Alexander Graham Bell
In 1847 when Alexander Graham Bell was born, Washington, D.C. And Baltimore had just been connected by telegraph. The telegraph used Morse code, a system of dots and dashes to send messages. Bell was born in Scotland. His father was an inventor, too. Bell's father invented an alphabet and system of lip-reading for deaf people. Bell studied the science of acoustics because he wanted to help his deaf mother. He invented an electric piano that could be heard far away. Bell came to Canada first and then to the United States. When he first came to the U.S., he taught deaf students his father's lip reading system.
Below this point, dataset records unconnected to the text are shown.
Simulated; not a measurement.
{"formula": "Al4(P2S6)3", "space_group": "C2", "property": "refractive index and optical absorption", "method": {"name": "r²SCAN+rVV10 by independent particles, moved to HSE06's gap, without excitons, local fields, phonons or spin–orbit coupling", "program": "dft", "known_error": "In our tests on 54 crystals with direct gaps over 1.2 eV, it missed the refractive index measured below the gap by 3% on average, while Abbe numbers were about a quarter too high, and absorption near the edge was often only half the measured."}, "notes": ["Local fields would lower the index and the absorption most for light polarised perpendicular to its layers. In our tests on four layered semiconductors, that index less the one within the layers was 0.2 to 0.6 too high, so a large birefringence may be half the real one, and a small one many times too small or of the wrong sign.", "The onsets share the error of HSE06's gap. In our tests on 150 semiconductors to which it gave 1 to 4 eV, HSE06 missed the measured gap by 0.3 eV on average, and was up to about 1 eV too narrow in ionic ones.", "Coordinates of k are in the reciprocal axes of the conventional cell.", "The remaining notes are on the crystal's structure and ground state.", "The gap in r²SCAN+rVV10 is typically 20 to 30% too narrow, by our tests."], "structure": {"cell": {"a": 17.579, "b": 10.152, "c": 6.72, "beta": 106.93}, "sites": [["Al", "2a", 0, 0, 0], ["Al", "2a", 0, 0.3489, 0], ["Al", "4c", 0.1741, 0.5222, 0.0011], ["P", "4c", 0.015, 0.6827, 0.1686], ["P", "4c", 0.1462, 0.1757, 0.8327], ["P", "4c", 0.1881, 0.1874, 0.1693], ["S", "4c", 0.08, 0.8466, 0.2535], ["S", "4c", 0.0773, 0.0158, 0.7556], ["S", "4c", 0.0784, 0.1773, 0.2327], ["S", "4c", 0.0853, 0.5127, 0.2326], ["S", "4c", 0.087, 0.6712, 0.7557], ["S", "4c", 0.0859, 0.3555, 0.7675], ["S", "4c", 0.246, 0.3584, 0.2469], ["S", "4c", 0.2467, 0.1782, 0.7478], ["S", "4c", 0.2485, 0.5214, 0.7483]], "relaxed_in": "r²SCAN+rVV10", "starting_structure": "a calculated one from the Materials Project"}, "values": {"refractive_index_at_long_wavelengths": 2.46, "electronic_permittivity": 6.06, "refractive_index_at_589_nm": 2.58, "refractive_index_at_589_nm_by_polarisation": {"perpendicular to the ab plane": 2.29, "along a": 2.71, "along b": 2.72}, "birefringence_at_long_wavelengths": 0.362, "birefringence_at_589_nm": 0.428, "abbe_number": 17, "onset_of_direct_absorption_at_1_per_μm_eV": 3.47, "onset_above_band_gap_eV": 0.26, "onset_of_direct_absorption_at_10_per_μm_eV": 4.05, "direct_absorption_at_589_nm_per_μm": 0, "efficiency_of_an_ideal_solar_cell_0.5_μm_thick_by_direct_absorption_percent": 1.6}, "ground_state": {"method": "r²SCAN+rVV10", "program": "dft", "energy_above_hull_meV_per_atom": 0, "magnetic_order": "none"}, "notes_on_the_results": {"notes": ["Every transition is moved up by 0.66 eV, which makes the least direct gap 3.21 eV, as in HSE06. That is also its band gap, to within 0.02 eV.", "The transition across r²SCAN+rVV10's least direct gap, at a point near k = (0, 0, 0.4), is weak: its Kane energy 2|p|²/m is 0.06 eV, as a mean over polarisations. The first transition at that point whose mean Kane energy is 1 eV or more lies 1.04 eV higher.", "Some polarisation reaches 1 per μm at 3.42 eV, and at 3.76 eV all of them do, a spread of 0.35 eV. The first polarisation lies at 6° from a and the last perpendicular to the ab plane, 84° apart.", "Up to 10 eV, the mean ε₂, smoothed, has peaks of 10 at 6.2 eV and 9.1 at 8.3 eV."]}, "run_times": {"this_property": ["HSE06 single point with band energies (28 atoms, 30 k-points, bands at 3 k-points): 42 s on 32 vCPUs (AMD EPYC).", "r²SCAN+rVV10 single point with independent-particle optics, 2 runs (28 atoms, 36 k-points): 29 s (1 k-point for the optics, 51 empty bands) and 3.2 min (110 empty bands) on 16 vCPUs (AMD EPYC).", "Together these used 81 vCPU-minutes."]}}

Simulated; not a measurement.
{"formula": "CaAgAu2", "space_group": "P4/mmm", "property": "plasma frequency and Fermi velocity", "method": {"name": "r²SCAN", "program": "The DFT code and BoltzTraP2 26.3.1", "known_error": "In our tests on 28 metals, its plasma frequencies missed the measured ones by 13% in the median and were mostly too high, most of all in the magnets Fe and FeSn, at 1.7 and 2.6 times the measured."}, "notes": ["BoltzTraP2 interpolated the bands from 224 irreducible k-points. The sums over the Fermi surface are at 300 K, without spin–orbit coupling. The plasma frequency is Drude's, unscreened. All electrons are taken to have one mean free path λ, which isn't calculated. Correlations that make electrons heavier are left out."], "values": {"plasma_frequency_eV": 5.92, "rms_fermi_velocity_1e5_m_per_s": 10.2, "resistivity_times_mean_free_path_1e-16_ohm_m2": 15.0, "lowest_plasma_frequency_eV": 5.74, "highest_plasma_frequency_eV": 6.26, "resistivity_times_mean_free_path_along_best_axis_1e-16_ohm_m2": 13.5, "resistivity_times_mean_free_path_along_worst_axis_1e-16_ohm_m2": 15.9}, "structure": {"cell": {"a": 3.589, "c": 6.312}, "sites": [["Ca", "1a", 0, 0, 0], ["Ag", "1b", 0, 0, 0.5], ["Au", "2h", 0.5, 0.5, 0.2738]], "relaxed_in": "r²SCAN", "starting_structure": "a calculated one from the Alexandria database"}, "ground_state": {"method": "r²SCAN", "program": "dft", "energy_above_hull_meV_per_atom": 81, "magnetic_order": "none"}, "notes_on_the_results": {"notes": ["The plasma frequency is 5.74 eV in the ab plane and 6.26 along c, with a root mean square of 5.92. On their own k-mesh, these sums have 0.26 states per eV and atom at the Fermi level.", "The resistivity times λ is 15.9 × 10⁻¹⁶ Ω m² in the ab plane and 13.5 along c, with a harmonic mean of 15.0."]}, "run_times": {"this_property": ["r²SCAN single point with band energies, 3 runs (4 atoms, 512 k-points): from 12 s (bands at 90 k-points) to 14 s (bands at 320 k-points) on 4 vCPUs (Intel Xeon), summing to 38 s.", "BoltzTraP2, band interpolation and Boltzmann transport, 2 runs (4 atoms, 3 bands): 6 s (90 irreducible k-points) and 6 s (224 irreducible k-points) on 4 vCPUs (AMD EPYC).", "Together these used 3.3 vCPU-minutes."]}}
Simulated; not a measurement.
{"formula": "Y5Te", "space_group": "P4/mmm", "property": "a calculation that gave no result", "of": {"calculation": "magnetocrystalline anisotropy", "settings": {"functional": "r2SCAN", "self-consistent": false}}, "method": {"name": "magnetocrystalline anisotropy, for the crystal as relaxed in r²SCAN", "program": "dft"}, "notes": ["The remaining notes are on the crystal's structure and ground state.", "r²SCAN can give a metal moments that are too large, or that the real one lacks, and can choose the wrong order."], "structure": {"cell": {"a": 3.887, "c": 12.347}, "sites": [["Y", "1a", 0, 0, 0], ["Y", "2g", 0, 0, 0.3594], ["Y", "2h", 0.5, 0.5, 0.1818], ["Te", "1d", 0.5, 0.5, 0.5]], "relaxed_in": "r²SCAN", "starting_structure": "a calculated one from the Alexandria database"}, "ground_state": {"method": "r²SCAN", "program": "dft", "energy_above_hull_meV_per_atom": 109, "magnetic_order": "antiferromagnetic"}, "notes_on_the_results": {"notes": ["The anisotropy is not settled, since the spins' response to spin–orbit coupling could not be solved."]}, "run_times": {"this_calculation": ["r²SCAN single point with force-theorem magnetic anisotropy, stopped by an error (6 atoms, 200 k-points, spin-polarised): 23 s on 16 vCPUs (AMD EPYC)."]}}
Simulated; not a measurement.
{"formula": "SiTe3", "space_group": "Pnma", "property": "surface energy and work function", "of": {"face": "(0 0 1)", "termination": "SiTe3, with SiTe3 at 1.30 Å beneath it as cut"}, "method": {"name": "r²SCAN+rVV10 on a slab", "program": "dft", "known_error": "In our r²SCAN tests, work functions were 0.2 eV too low on average and up to 0.7 (37 faces of 16 crystals), and five elements' mean surface energies within 21% of measurement; compounds' are untested."}, "notes": ["The surface stress is rough: in our test on one face of a metal, it went from 0.8 to 1.9 N/m with the mesh and the thickness.", "The cut breaks 2.7 Si–Te (2.52 Å) bonds per nm², for the two new faces together.", "The slab is bare and stoichiometric. A learned potential (PET-OMat) chose its cut and starting positions, from which r²SCAN+rVV10 relaxed it. A reconstruction may have been missed, and no other thickness was tried.", "The values leave out spin–orbit coupling."], "caution": "Some of these results are doubtful; see the notes after them.", "values": {"surface_energy_J_per_m2": 0.33, "work_function_eV": 5.0, "tensile_surface_stress_averaged_over_directions_N_per_m": 0.0, "outer_atoms_move_out_from_slab_middle_A": {"Te": {"least": -0.14, "greatest": 0.48}, "Si": -0.58}}, "structure": {"cell": {"a": 6.456, "b": 11.274, "c": 7.327}, "sites": [["Si", "4c", 0.0143, 0.25, 0.0864], ["Te", "4c", 0.1206, 0.25, 0.4176], ["Te", "8d", 0.1395, 0.0719, 0.9069]], "relaxed_in": "r²SCAN+rVV10", "starting_structure": "a calculated one from the Alexandria database", "slab": {"atoms": 32, "thickness_A": 14.7, "surface_cell": {"a": 6.46, "b": 11.27, "gamma": 90.0}}}, "ground_state": {"method": "r²SCAN+rVV10", "program": "dft", "energy_above_hull_meV_per_atom": 73, "magnetic_order": "none"}, "notes_on_the_results": {"notes": ["The slab has a gap of 0.14 eV, at whose middle the Fermi level is taken.", "The atoms of so soft a crystal can stay where the learned potential left them, with forces under the limit, so the outer atoms' moves are unsure.", "Another cut of this face gives 0.39 J/m².", "The remaining notes are on the crystal's structure and ground state.", "The ground state's bands, in r²SCAN+rVV10, touch or overlap only slightly, and that functional can close a real gap."]}, "run_times": {"this_property": ["The learned potential PET-OMat, first guess at the structure, which DFT may not use (16 atoms): 8 s on 4 vCPUs (AMD EPYC).", "The learned potential PET-OMat, screening and relaxations of candidate slabs, 3 runs (at most 128 atoms): from 2.5 min (1 face) to 15 min (13 faces) on 16 vCPUs (AMD EPYC), summing to 23 min.", "r²SCAN+rVV10 relaxation in a fixed cell, 4 runs (cell with vacuum): from 38 s (16 atoms, 30 k-points, 8 steps) to 1.8 min (32 atoms, 24 k-points, 9 steps) on 16 vCPUs (AMD EPYC), summing to 5.2 min.", "r²SCAN+rVV10 single point, 7 runs: from 24 s (16 atoms, 405 k-points) to 49 s (32 atoms, 45 k-points, cell with vacuum) on 16 vCPUs (AMD EPYC), summing to 4.0 min.", "r²SCAN+rVV10 single point with band energies, 3 runs (cell with vacuum): from 33 s (16 atoms, 72 k-points, bands at 16 k-points) to 67 s (32 atoms, 45 k-points, bands at 14 k-points) on 16 vCPUs (AMD EPYC), summing to 2.5 min.", "Together these used 9.1 vCPU-hours.", "These runs were for 4 cuts of its faces together."]}}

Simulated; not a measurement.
{"formula": "FrRbTe5", "space_group": "Cm", "property": "effective masses", "method": {"name": "r²SCAN+rVV10 without spin–orbit coupling or phonons, as the bare bands' conductivity masses, averaged over each edge's carriers at 300 K", "program": "The DFT code and BoltzTraP2 26.3.1", "known_error": "In our tests against HSE06 with spin–orbit coupling, r²SCAN's mean masses were 8% off for the electrons of 12 semiconductors and 13% off for the holes of nine, which were mostly too light."}, "notes": ["A carrier's mass is the harmonic mean over directions.", "The distance to the next band is the least at one k-point, among the states within 0.1 eV of the edge.", "Spin–orbit coupling on its heavy atoms can change the masses markedly.", "Coordinates of k are in the reciprocal axes of the conventional cell.", "The remaining notes are on the crystal's structure and ground state.", "Nearly all the compounds of Fr from which the hull is built are copies of like elements' compounds, so a missing competing phase is likelier than usual.", "Without spin–orbit coupling, a narrow gap in r²SCAN+rVV10 of a compound of Sb, Te, Hg or Tl can be too wide as well as too narrow."], "values": {"electron_mass_mₑ": 0.26, "electron_masses_by_direction_mₑ": {"at 22° from [101]": 0.093, "at 20° from [10−1]": 3.0, "along b": 3.7}, "electron_density_of_states_mass_mₑ": 1.5, "effective_density_of_conduction_states_at_300_K_per_cm3": 4.6e+19, "conduction_bottom_at": "near k = (1, 0.33, −0.5)", "distance_to_the_next_conduction_band_eV": 0.51, "hole_mass_mₑ": 0.42, "hole_masses_by_direction_mₑ": {"along b": 0.24, "at 10° from the normal to the ab plane": 0.49, "at 10° from a": 0.98}, "hole_density_of_states_mass_mₑ": 0.46, "effective_density_of_valence_states_at_300_K_per_cm3": 7.9e+18, "valence_top_at": "Γ", "distance_to_the_next_valence_band_eV": 0.72}, "structure": {"cell": {"a": 12.064, "b": 9.336, "c": 5.774, "beta": 117.94}, "sites": [["Fr", "2a", 0, 0, 0], ["Rb", "2a", 0.36, 0, 0.718], ["Te", "2a", 0.6794, 0, 0.3612], ["Te", "4b", 0.0899, 0.2693, 0.6036], ["Te", "4b", 0.2745, 0.2637, 0.1271]], "relaxed_in": "r²SCAN+rVV10", "starting_structure": "a guess, made by putting other elements into another crystal's structure, with its cell estimated from like compounds, by learned potentials and a fit to DFT's volumes"}, "ground_state": {"method": "r²SCAN+rVV10", "program": "dft", "energy_above_hull_meV_per_atom": 8, "magnetic_order": "none"}, "run_times": {"this_property": ["r²SCAN+rVV10 single point with band energies, 6 runs (7 atoms, 105 k-points): from 20 s (bands at 56 k-points) to 1.8 min (bands at 264 k-points) on 16 vCPUs (Intel Xeon), summing to 6.8 min.", "BoltzTraP2, band interpolation and Boltzmann transport (7 atoms, 3 bands, 816 irreducible k-points): 29 s on 4 vCPUs (AMD EPYC).", "Together these used 1.9 vCPU-hours."]}}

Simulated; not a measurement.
{"formula": "CaCr2P2", "space_group": "I4/mmm", "property": "altermagnetism and spin splitting", "method": {"name": "r²SCAN", "program": "dft", "known_error": "Its classing of a given order agreed with a second analysis for all 137 antiferromagnets in our tests, so it is as sure as the calculated order and structure."}, "notes": ["In the calculated order, spins are opposed in all of the Cr–Cr pairs at 2.76 Å and in none at 3.90 Å. The real crystal's pattern can be another.", "The remaining notes are on the crystal's structure and ground state.", "r²SCAN can give a metal moments that are too large, or that the real one lacks, and can choose the wrong order.", "r²SCAN's large moments on Cr made several metals' volumes over 5% too large in our tests."], "structure": {"cell": {"a": 3.897, "c": 11.399}, "sites": [["Ca", "2a", 0, 0, 0], ["Cr", "4d", 0, 0.5, 0.25], ["P", "4e", 0, 0, 0.3692]], "relaxed_in": "r²SCAN", "starting_structure": "a calculated one, made by putting other elements into a structure from the Materials Project or the Crystallography Open Database and relaxing it with the learned potential PET-OMat"}, "values": {"is_altermagnet": false, "largest_spin_moment_within_a_sphere_μB": 2.65}, "ground_state": {"method": "r²SCAN", "program": "dft", "energy_above_hull_meV_per_atom": 0, "magnetic_order": "antiferromagnetic"}, "notes_on_the_results": {"notes": ["It isn't an altermagnet, since a translation takes one spin's atoms to the other's, which makes the two spins' bands the same at every k-point. None of the orders that were searched is one."]}}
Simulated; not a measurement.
{"formula": "ScOs2", "space_group": "P6_3/mmc", "property": "relaxed structure and ground state", "method": {"name": "BLYP", "program": "dft", "in_general": "The crystal is relaxed with density functional theory in a plane-wave PAW code, using BLYP, a GGA functional, with spin. DFT starts from a learned potential's guess (PET-MAD or PET-OMat) where that lies near the starting structure, and from the starting structure too where the guess goes far. A few collinear magnetic orders are tried wherever a moment survives, and the relaxation keeps the starting symmetry unless such an order lowers it. All this is at 0 K, for perfectly ordered crystals, without zero-point energy, spin–orbit coupling, a Hubbard U or long-range dispersion forces."}, "structure": {"cell": {"a": 5.279, "c": 8.645}, "sites": [["Sc", "4f", "1/3", "2/3", 0.0677], ["Os", "2a", 0, 0, 0], ["Os", "6h", 0.8261, 0.6522, 0.25]], "relaxed_in": "BLYP", "starting_structure": "a calculated one from the Materials Project", "before_relaxation": {"space_group": "P6_3/mmc", "cell": {"a": 5.177, "c": 8.597}, "sites": [["Sc", "4f", "1/3", "2/3", 0.067], ["Os", "2a", 0, 0, 0], ["Os", "6h", 0.8272, 0.6544, 0.25]]}}, "values": {"volume_Å3_per_atom": 17.39, "density_g_per_cm3": 13.54, "formation_energy_eV_per_atom": -0.503, "band_gap_eV": 0.0, "magnetic_order": "none"}, "notes_on_the_results": {"notes": ["Relaxed ScOs₂: space group P6_3/mmc, 12 atoms in the primitive cell, 17.39 Å³ per atom, 13.54 g/cm³", "Neighbours: Sc has 12 Os (6 at 3.07, 3 at 3.10 and 3 at 3.11 Å) and 4 Sc (1 at 3.15 and 3 at 3.26 Å). Os1 has 6 Os at 2.68 Å and 6 Sc at 3.10 Å [icosahedron]. Os2 has 6 Os (2 at 2.52, 2 at 2.68 and 2 at 2.75 Å) and 6 Sc (4 at 3.07 and 2 at 3.11 Å) [icosahedron].", "Formation energy: −0.503 eV per atom, from hcp Sc (space group P6_3/mmc) and hcp Os (space group P6_3/mmc).", "Magnetism: no moments. No lower state came from starting with parallel or opposed spins.", "Band gap (BLYP): none, so it is a metal. The density of states at the Fermi level, averaged over about 0.1 eV, is 1.00 per eV per atom."]}, "run_times": {"this_calculation": ["BLYP single point, 17 runs (12 atoms): from 6 s (75 k-points, spin-polarised) to 32 s (196 k-points, spin-polarised, light settings) on 4 vCPUs (AMD EPYC), summing to 3.5 min.", "BLYP single point, 2 runs (24 atoms, 96 k-points, spin-polarised, light settings): 15 s each on 16 vCPUs (AMD EPYC).", "BLYP relaxation (12 atoms, 245 k-points, 6 steps): 11 s on 4 vCPUs (AMD EPYC).", "BLYP single point with band energies (12 atoms, 320 k-points, bands at 112 k-points): 19 s on 4 vCPUs (AMD EPYC).", "Together these used 24 vCPU-minutes."]}}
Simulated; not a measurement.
{"formula": "Hf3TiSi4", "space_group": "Pm", "property": "surface energy and work function", "of": {"face": "(0 0 1)", "terminations": ["half a plane of Si, with Si at 0.63 Å and Hf at 1.46 Å beneath it as cut", "half a plane of Si, with Hf at 0.93 Å, Hf at 1.94 Å, Si at 2.89 Å and Si at 3.44 Å beneath it as cut"]}, "method": {"name": "r²SCAN on a slab", "program": "dft", "known_error": "In our r²SCAN tests, work functions were 0.2 eV too low on average and up to 0.7 (37 faces of 16 crystals), and five elements' mean surface energies within 21% of measurement; compounds' are untested."}, "notes": ["The surface stress is rough: in our test on one face of a metal, it went from 0.8 to 1.9 N/m with the mesh and the thickness.", "The cut leaves half of one plane on each side, and a face that ends in a whole plane can have very different values.", "The cut breaks 31.0 Hf–Si (2.68 to 2.91 Å), 15.5 Hf–Hf (3.30 to 3.64 Å), 5.2 Si–Si (2.43 Å) and 2.6 Ti–Si (2.81 Å) bonds per nm², for the two new faces together.", "The slab's two sides differ, so its energy and stress are their means, and any pair of numbers is in the order of the terminations.", "The slab is bare and stoichiometric. A learned potential (PET-OMat) chose its cut and starting positions, from which r²SCAN relaxed it, with its middle held. A reconstruction may have been missed, and no other thickness was tried.", "The values leave out spin–orbit coupling."], "structure": {"cell": {"a": 5.18, "b": 3.734, "c": 6.791, "beta": 90.43}, "sites": [["Hf", "1a", 0, 0, 0], ["Hf", "1a", 0.2456, 0, 0.4992], ["Hf", "1b", 0.499, 0.5, 0.8507], ["Ti", "1b", 0.7484, 0.5, 0.3504], ["Si", "1a", 0.5194, 0, 0.1404], ["Si", "1a", 0.7334, 0, 0.6218], ["Si", "1b", 0.0082, 0.5, 0.7144], ["Si", "1b", 0.2336, 0.5, 0.2207]], "relaxed_in": "r²SCAN", "starting_structure": "a calculated one from the Open Quantum Materials Database", "slab": {"atoms": 32, "thickness_A": 13.6, "surface_cell": {"a": 5.18, "b": 7.47, "gamma": 90.0}}}, "values": {"mean_surface_energy_J_per_m2": 2.46, "work_function_eV": [4.74, 4.41], "mean_tensile_surface_stress_averaged_over_directions_N_per_m": 2.3, "outer_atoms_move_out_from_slab_middle_A": [{"Si": -0.03}, {"Si": -0.04}]}, "ground_state": {"method": "r²SCAN", "program": "dft", "energy_above_hull_meV_per_atom": 15, "magnetic_order": "none"}, "notes_on_the_results": {"notes": ["Another cut of this face gives 2.44 J/m², as the mean of its two sides."]}, "run_times": {"this_property": ["The learned potential PET-OMat, first guess at the structure, which DFT may not use (8 atoms): 6 s on 4 vCPUs (AMD EPYC).", "The learned potential PET-OMat, screening and relaxations of candidate slabs, 3 runs (at most 112 atoms): from 37 s (1 face) to 5.5 min (15 faces) on 16 vCPUs, summing to 7.0 min.", "r²SCAN relaxation in a fixed cell, 5 runs (cell with vacuum): from 21 s (16 atoms, 70 k-points, 6 steps) to 2.0 min (24 atoms, 60 k-points, 5 steps) on 16 vCPUs, summing to 4.9 min.", "r²SCAN single point, 9 runs: from 22 s (8 atoms, 1,650 k-points) to 86 s (40 atoms, 66 k-points, cell with vacuum) on 16 vCPUs, summing to 6.3 min.", "Together these used 4.9 vCPU-hours.", "These runs were for 5 cuts of its faces together."]}}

He married a former deaf student Mabel Hubbard in 1877, not long after he got a patent for the telephone. Her father had financed his experiments. He developed the telephone by improving the telegraph. First, he got a single telegraph wire to carry more than one message at a time. Then he made instruments to transmit sounds. Three days after he got the patent, he and his assistant Thomas Watson were getting ready to try out a new transmitter when Bell spilled battery acid on his clothes. Upset he said, "Mr. Watson, come here. I want you." Watson, in another part of the house, heard his voice come over the transmitter! Bell was so excited that his transmitter had worked, he forgot all about the acid that had ruined his clothes. The next year, in 1877, came the first Bell Telephone Company.